From e7cd8d4d68827d5a0a5427fc21795da62101bfbe Mon Sep 17 00:00:00 2001
From: alpha nerd <alpha-nerd@nomyo.ai>
Date: Tue, 7 Apr 2026 15:30:52 +0200
Subject: [PATCH] fix: usage locks now release before the subscriber queue
 awaits

---
 requirements.txt |  2 +-
 router.py        | 32 +++++++++++++++++++-------------
 2 files changed, 20 insertions(+), 14 deletions(-)

diff --git a/requirements.txt b/requirements.txt
index 222dfc8..2db1ba4 100644
--- a/requirements.txt
+++ b/requirements.txt
@@ -1,5 +1,5 @@
 aiohappyeyeballs==2.6.1
-aiohttp==3.13.3
+aiohttp==3.13.4
 aiosignal==1.4.0
 annotated-types==0.7.0
 anyio==4.10.0
diff --git a/router.py b/router.py
index 94cf1c2..c87c5ca 100644
--- a/router.py
+++ b/router.py
@@ -590,7 +590,8 @@ async def token_worker() -> None:
             # Update in-memory counts for immediate reporting
             async with token_usage_lock:
                 token_usage_counts[endpoint][model] += (prompt + comp)
-                await publish_snapshot()
+                snapshot = _capture_snapshot()
+            await _distribute_snapshot(snapshot)

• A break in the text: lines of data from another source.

DFT results

transition-state theory on rev-vdW-DF2//r²SCAN+rVV10 predicts that the reaction C4H12NOSi* + H* → C4H13NOSi at a full inhibitor layer of bis(dimethylamino)dimethylsilane (bound by SiMe2(NMe2)2 + H* → SiC4H12N* + C2H7N; 2.1 per nm²) on a-SiO2 (4.1 OH/nm²) (1.45 nm² cell) (remark: r2SCAN+rVV10 missed its lab check on layers' densities and losses; a lower path may exist; one patch of a glass that a learned potential made; the adsorbed product is no minimum; the loss may only thin the layer; the products lie above the transition state; the slab has a lower form) has a log10 of the net rate per site in s⁻¹, ignoring competing reactions (150 °C) of -6.0, a log10 of the net rate per site in s⁻¹, ignoring competing reactions (250 °C) of -2.0, a log10 of the net rate per site in s⁻¹, ignoring competing reactions (350 °C) of 0.6 and a log10 of the net rate per site in s⁻¹, ignoring competing reactions (450 °C) of 2.5.

transition-state theory on r²SCAN+rVV10 gives the reaction HfCpCl3 → C5H4Cl3Hf* + H* (by C-H scission; HfCpCl3 = trichloro(cyclopentadienyl)hafnium) at a full inhibitor layer of acetic acid (bound by AcOH → C2H3O2* + ½ H2; 7.4 per nm²) on clean (110) facet of W (1.48 nm² cell, gas at 10 Pa) (remark: not checked against measurements; from a constrained structure, not a true saddle; the final products' energy is unknown; the inhibitors move aside, over an unknown barrier; with estimated vibrations) a log10 of the net rate per site in s⁻¹, ignoring competing reactions (150 °C) of -58.5, a log10 of the net rate per site in s⁻¹, ignoring competing reactions (250 °C) of -47.7 and a log10 of the net rate per site in s⁻¹, ignoring competing reactions (350 °C) of -40.3.

transition-state theory on rev-vdW-DF2//r²SCAN+rVV10 predicts that the reaction Ru(tmm)(CO)3 → Ru(tmm)(CO)2* + CO (Ru(tmm)(CO)3 = tricarbonyl(trimethylenemethane)ruthenium) at a full inhibitor layer of butylphosphonic acid (bound by BuPO3H2 + OH* → PC4H10O3* + H2O; 5.4 per nm²) on amorphous Al2O3 with 7.2 OH per nm² (1.11 nm² cell, gas at 10 Pa) (remark: not checked against measurements; a structure isn't fully relaxed; a surface atom is drawn up, over an unknown barrier; from a constrained structure, not a true saddle; one patch of a glass that a learned potential made; the final products' energy is unknown; the reference layer relaxed to a lower form; the slab has a lower form; with estimated vibrations) has a log10 of the net rate per site in s⁻¹, ignoring competing reactions (150 °C) of -183.3, a log10 of the net rate per site in s⁻¹, ignoring competing reactions (250 °C) of -148.4 and a log10 of the net rate per site in s⁻¹, ignoring competing reactions (350 °C) of -124.6.

transition-state theory on HSE06-D3(BJ)//r²SCAN+rVV10 predicts that the reaction BuPO3H2 → O2P(OH)Bu* + H* (by O-H scission; BuPO3H2 = butylphosphonic acid) on amorphous HfO2 with 6.7 OH per nm² (1.19 nm² cell, gas at 10 Pa) (remark: r2SCAN+rVV10 missed its lab check on sticking probabilities; a lower path may exist; one patch of a glass that a learned potential made; the product can fall back, so it assumes a further step that takes 1 s; with estimated vibrations) has a log10 of the net rate per site in s⁻¹, ignoring competing reactions (150 °C) of -0.8, a log10 of the net rate per site in s⁻¹, ignoring competing reactions (250 °C) of -0.9, a log10 of the net rate per site in s⁻¹, ignoring competing reactions (350 °C) of -1.0 and a log10 of the net rate per site in s⁻¹, ignoring competing reactions (450 °C) of -1.6.

transition-state theory on optB88-vdW//r²SCAN+rVV10 predicts that the reaction N-H* + Ru(cymene)(chd) → N-Ru(cymene)(chd·H)* (Ru(cymene)(chd) = (1,3-cyclohexadiene)(p-cymene)ruthenium) at a full inhibitor layer of acetylacetone (enol) (bound by Hacac + NH2* → C5H7O2* + NH3; 3.4 per nm²), less one molecule per cell, on amorphous Si3N4 with 4.3 NH2 and 4.3 NH per 100 Å² of surface (1.16 nm² cell, gas at 10 Pa) (remark: not checked against measurements; a by-product's leaving isn't counted; a higher saddle may lie on the way; a spectator ligand has slipped on or left its metal; crowded by its periodic images; from a constrained structure, not a true saddle; its edge-sharing tetrahedra may be unusually reactive; one patch of a glass that a learned potential made; other bonds change too; the slab has a lower form; with estimated vibrations) has a log10 of the net rate per site in s⁻¹, ignoring competing reactions (150 °C) of -43.6, a log10 of the net rate per site in s⁻¹, ignoring competing reactions (250 °C) of -35.5 and a log10 of the net rate per site in s⁻¹, ignoring competing reactions (350 °C) of -29.9.

transition-state theory on optB88-vdW//r²SCAN+rVV10 predicts that the reaction [C6H17N2Si]* + RuCp2 → C5H5* + [C6H17N2Si]Ru(C5H5)* (RuCp2 = bis(cyclopentadienyl)ruthenium) at a full inhibitor layer of bis(dimethylamino)dimethylsilane (bound by SiMe2(NMe2)2 → SiC6H17N2* + ½ H2; 1.9 per nm²), less one molecule per cell, on clean (0001) facet of Ru (1.57 nm² cell, gas at 10 Pa) (remark: not checked against measurements; from a constrained structure, not a true saddle; the product can fall back, so it assumes a further step that takes 1 s; with estimated vibrations) has a log10 of the net rate per site in s⁻¹, ignoring competing reactions (150 °C) of -16.2, a log10 of the net rate per site in s⁻¹, ignoring competing reactions (250 °C) of -15.2 and a log10 of the net rate per site in s⁻¹, ignoring competing reactions (350 °C) of -14.9.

     except asyncio.CancelledError:
         # Gracefully handle task cancellation during shutdown
         print("[token_worker] Task cancelled, processing remaining queue items...")
@@ -617,7 +618,8 @@ async def token_worker() -> None:
                     })
                 async with token_usage_lock:
                     token_usage_counts[endpoint][model] += (prompt + comp)
-                    await publish_snapshot()
+                    snapshot = _capture_snapshot()
+                await _distribute_snapshot(snapshot)
             except asyncio.QueueEmpty:
                 break
         print("[token_worker] Task cancelled, remaining items processed.")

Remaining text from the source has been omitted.